[Note: although there are already some posts about dealing with large matrices in numpy, they do not address my specific concerns.]
I am trying to load a 30820x12801 matrix stored in a .txt file of size 1.02G with numpy.loadtxt()
. I get a Memory error
.
This wouldn't be so surprising except that:
- I am using 64bit Python.
- I am running the job in a supercomputer with 50G of virtual memory allocated for it.
From what I know, a 1G matrix shouldn't be a problem for 64bit Python, and certainly shouldn't be a problem for 50G of RAM.
(This is the first time I am dealing with large datasets so I may be missing something basic).
Extra information:
- When using open() the file loads into Python without any problems.
- Output of
ulimit -a | grep "max memory size
: '(kbytes, -m) unlimited' - Full error message:
Traceback (most recent call last):
File "jPCA/jPCA_pipeline.py", line 87, in <module>
MATRIX = get_matrix(new_file_prefix, N)
File "jPCA/jPCA_pipeline.py", line 70, in get_matrix
MATRIX = np.loadtxt('{}_N={}.txt'.format(new_file_prefix, N))

→ **About this exercise**:
Using the forum post about a memory error with numpy.loadtxt(), answer the following:
1. What are the dimensions of the matrix being loaded?
2. How much virtual memory is allocated for the job?
3. Which line of "jPCA/jPCA_pipeline.py" does the traceback give for the call in get_matrix?

→ **Information**:
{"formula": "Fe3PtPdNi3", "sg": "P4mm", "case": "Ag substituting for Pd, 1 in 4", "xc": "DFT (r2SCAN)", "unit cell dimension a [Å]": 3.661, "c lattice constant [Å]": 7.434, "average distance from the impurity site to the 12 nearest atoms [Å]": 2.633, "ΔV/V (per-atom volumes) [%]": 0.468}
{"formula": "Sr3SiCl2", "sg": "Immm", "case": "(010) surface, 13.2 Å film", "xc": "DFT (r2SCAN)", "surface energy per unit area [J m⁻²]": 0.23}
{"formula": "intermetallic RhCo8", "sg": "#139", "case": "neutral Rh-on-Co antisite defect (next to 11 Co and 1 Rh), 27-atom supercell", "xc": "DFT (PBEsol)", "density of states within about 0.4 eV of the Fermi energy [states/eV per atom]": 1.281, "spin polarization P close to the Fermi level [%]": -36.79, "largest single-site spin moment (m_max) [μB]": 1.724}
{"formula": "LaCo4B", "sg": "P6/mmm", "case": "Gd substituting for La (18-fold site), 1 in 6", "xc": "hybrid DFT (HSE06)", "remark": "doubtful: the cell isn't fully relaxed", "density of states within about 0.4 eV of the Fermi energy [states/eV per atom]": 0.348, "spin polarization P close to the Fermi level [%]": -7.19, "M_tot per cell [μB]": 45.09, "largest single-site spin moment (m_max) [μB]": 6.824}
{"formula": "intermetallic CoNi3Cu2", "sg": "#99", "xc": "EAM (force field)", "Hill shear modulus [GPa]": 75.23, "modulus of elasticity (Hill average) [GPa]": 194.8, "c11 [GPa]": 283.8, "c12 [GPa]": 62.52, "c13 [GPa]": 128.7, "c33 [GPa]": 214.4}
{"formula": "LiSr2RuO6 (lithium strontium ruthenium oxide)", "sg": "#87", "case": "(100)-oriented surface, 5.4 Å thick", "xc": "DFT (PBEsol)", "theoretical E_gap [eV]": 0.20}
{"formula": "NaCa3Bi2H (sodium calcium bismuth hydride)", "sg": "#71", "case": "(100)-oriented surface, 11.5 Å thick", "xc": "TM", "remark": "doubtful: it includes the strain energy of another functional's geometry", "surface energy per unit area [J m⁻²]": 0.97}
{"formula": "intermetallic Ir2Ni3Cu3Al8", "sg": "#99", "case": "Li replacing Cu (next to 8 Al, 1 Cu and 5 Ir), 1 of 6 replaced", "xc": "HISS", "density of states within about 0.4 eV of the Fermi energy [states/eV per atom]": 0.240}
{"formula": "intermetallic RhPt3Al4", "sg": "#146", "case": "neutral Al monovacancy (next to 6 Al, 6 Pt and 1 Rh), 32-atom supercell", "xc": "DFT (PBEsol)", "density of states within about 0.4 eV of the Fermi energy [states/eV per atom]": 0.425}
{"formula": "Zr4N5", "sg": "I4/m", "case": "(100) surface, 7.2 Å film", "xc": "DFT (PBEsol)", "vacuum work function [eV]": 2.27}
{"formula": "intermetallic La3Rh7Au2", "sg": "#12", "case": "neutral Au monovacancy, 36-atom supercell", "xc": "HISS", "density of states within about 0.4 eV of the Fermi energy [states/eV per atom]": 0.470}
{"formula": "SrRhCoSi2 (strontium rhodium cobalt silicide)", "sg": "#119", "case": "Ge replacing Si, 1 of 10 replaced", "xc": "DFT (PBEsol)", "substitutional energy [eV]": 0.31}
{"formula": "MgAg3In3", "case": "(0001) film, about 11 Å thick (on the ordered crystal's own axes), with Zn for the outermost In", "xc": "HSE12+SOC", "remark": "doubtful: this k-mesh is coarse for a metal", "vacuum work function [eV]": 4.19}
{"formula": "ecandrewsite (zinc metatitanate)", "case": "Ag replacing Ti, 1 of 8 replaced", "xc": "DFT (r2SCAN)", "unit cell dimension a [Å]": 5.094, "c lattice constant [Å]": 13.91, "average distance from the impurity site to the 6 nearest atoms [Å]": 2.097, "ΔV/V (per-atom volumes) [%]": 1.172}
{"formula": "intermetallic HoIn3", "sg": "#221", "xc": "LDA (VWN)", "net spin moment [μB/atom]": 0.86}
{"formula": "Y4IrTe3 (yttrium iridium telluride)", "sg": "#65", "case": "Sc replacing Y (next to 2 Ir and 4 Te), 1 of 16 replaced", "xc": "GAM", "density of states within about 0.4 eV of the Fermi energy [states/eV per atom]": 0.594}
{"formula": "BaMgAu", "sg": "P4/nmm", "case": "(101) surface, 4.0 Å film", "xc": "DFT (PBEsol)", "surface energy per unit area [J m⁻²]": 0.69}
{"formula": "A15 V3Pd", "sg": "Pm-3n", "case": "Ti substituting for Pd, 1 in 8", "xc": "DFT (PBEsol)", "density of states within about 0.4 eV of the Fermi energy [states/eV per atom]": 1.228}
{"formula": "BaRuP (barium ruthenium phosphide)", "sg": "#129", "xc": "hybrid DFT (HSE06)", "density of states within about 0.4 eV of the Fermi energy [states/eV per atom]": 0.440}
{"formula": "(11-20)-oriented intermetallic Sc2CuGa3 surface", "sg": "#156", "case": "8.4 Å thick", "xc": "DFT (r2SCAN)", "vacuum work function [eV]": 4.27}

* * *

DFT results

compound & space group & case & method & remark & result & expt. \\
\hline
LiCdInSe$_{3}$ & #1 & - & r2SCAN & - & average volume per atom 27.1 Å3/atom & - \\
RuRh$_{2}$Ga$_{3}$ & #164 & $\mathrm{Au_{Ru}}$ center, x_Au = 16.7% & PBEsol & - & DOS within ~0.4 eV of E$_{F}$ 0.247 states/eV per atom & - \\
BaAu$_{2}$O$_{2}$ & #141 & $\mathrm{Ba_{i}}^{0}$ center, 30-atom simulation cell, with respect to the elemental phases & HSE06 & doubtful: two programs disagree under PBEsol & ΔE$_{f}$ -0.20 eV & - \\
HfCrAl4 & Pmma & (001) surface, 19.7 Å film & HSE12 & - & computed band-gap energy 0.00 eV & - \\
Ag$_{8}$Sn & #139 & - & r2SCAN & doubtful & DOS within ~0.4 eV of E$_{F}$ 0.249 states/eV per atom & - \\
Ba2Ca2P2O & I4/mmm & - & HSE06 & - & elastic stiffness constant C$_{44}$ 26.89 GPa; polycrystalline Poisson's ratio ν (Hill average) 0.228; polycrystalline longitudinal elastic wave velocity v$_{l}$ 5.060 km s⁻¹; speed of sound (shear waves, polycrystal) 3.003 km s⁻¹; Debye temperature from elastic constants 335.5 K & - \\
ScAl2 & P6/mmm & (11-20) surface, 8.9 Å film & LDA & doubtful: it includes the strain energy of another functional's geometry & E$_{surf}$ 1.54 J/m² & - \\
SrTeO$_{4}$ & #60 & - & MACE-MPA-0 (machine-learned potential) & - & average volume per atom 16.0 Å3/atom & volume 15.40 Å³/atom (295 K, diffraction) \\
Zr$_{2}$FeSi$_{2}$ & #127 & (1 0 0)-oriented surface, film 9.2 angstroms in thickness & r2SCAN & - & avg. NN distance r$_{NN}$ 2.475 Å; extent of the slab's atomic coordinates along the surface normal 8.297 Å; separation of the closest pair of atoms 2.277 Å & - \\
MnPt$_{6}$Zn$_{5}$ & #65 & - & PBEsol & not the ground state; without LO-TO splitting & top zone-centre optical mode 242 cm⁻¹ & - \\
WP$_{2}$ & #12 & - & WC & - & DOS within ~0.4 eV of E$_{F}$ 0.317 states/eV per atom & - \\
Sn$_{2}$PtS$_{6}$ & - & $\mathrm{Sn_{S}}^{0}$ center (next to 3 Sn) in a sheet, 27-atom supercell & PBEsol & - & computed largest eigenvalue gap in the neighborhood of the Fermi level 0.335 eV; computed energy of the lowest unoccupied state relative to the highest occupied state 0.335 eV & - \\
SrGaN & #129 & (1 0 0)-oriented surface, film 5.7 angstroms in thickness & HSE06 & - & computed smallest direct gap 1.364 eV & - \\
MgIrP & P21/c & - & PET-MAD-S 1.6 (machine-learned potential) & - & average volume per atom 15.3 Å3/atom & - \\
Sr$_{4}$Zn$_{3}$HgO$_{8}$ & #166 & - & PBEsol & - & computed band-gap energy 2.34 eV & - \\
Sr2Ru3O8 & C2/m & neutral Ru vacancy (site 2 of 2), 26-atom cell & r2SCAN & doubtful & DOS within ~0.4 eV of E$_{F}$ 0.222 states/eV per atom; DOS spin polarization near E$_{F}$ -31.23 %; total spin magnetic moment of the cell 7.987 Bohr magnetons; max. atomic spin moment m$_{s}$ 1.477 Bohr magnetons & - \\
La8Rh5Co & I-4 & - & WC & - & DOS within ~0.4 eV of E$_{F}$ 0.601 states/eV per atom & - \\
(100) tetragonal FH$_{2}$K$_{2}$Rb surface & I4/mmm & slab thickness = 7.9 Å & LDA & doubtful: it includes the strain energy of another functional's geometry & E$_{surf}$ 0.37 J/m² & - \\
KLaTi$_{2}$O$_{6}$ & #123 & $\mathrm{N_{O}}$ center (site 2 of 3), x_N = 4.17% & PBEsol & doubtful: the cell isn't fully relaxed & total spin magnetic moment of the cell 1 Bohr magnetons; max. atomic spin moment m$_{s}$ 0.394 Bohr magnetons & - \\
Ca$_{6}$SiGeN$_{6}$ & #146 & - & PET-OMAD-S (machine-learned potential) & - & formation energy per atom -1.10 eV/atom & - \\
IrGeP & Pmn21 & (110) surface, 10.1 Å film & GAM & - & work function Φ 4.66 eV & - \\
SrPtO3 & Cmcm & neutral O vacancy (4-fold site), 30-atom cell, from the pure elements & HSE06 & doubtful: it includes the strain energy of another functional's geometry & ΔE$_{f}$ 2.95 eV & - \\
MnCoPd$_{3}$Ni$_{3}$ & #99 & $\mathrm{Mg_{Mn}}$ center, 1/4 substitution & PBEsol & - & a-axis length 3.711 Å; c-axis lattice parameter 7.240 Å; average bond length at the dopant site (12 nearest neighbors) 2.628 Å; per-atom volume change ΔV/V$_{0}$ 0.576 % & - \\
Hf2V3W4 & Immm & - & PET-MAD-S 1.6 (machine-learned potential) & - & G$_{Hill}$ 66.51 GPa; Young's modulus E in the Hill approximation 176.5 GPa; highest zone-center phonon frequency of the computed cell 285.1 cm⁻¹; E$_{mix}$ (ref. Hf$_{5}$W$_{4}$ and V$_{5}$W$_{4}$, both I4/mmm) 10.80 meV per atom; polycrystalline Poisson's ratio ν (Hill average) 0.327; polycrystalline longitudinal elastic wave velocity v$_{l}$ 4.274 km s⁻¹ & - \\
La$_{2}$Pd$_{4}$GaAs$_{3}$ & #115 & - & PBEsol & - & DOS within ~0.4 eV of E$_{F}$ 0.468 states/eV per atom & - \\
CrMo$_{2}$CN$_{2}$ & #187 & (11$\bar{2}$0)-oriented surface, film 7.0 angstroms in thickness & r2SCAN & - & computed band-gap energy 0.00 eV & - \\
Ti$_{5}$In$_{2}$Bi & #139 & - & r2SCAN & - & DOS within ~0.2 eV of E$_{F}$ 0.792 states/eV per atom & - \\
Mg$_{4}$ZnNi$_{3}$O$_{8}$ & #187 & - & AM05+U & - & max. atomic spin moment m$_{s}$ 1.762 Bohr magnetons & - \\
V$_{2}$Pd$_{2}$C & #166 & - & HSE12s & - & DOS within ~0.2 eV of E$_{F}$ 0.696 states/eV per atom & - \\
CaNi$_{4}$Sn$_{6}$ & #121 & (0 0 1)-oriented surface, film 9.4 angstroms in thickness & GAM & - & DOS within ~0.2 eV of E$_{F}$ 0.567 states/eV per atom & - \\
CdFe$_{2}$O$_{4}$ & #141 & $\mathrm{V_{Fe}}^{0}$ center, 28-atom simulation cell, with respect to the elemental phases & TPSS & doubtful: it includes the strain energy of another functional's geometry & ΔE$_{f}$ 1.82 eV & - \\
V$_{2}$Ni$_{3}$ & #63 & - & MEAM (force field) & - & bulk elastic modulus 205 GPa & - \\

→ **Response box**:
1. 30820x12801
2. 50G
3. Line 70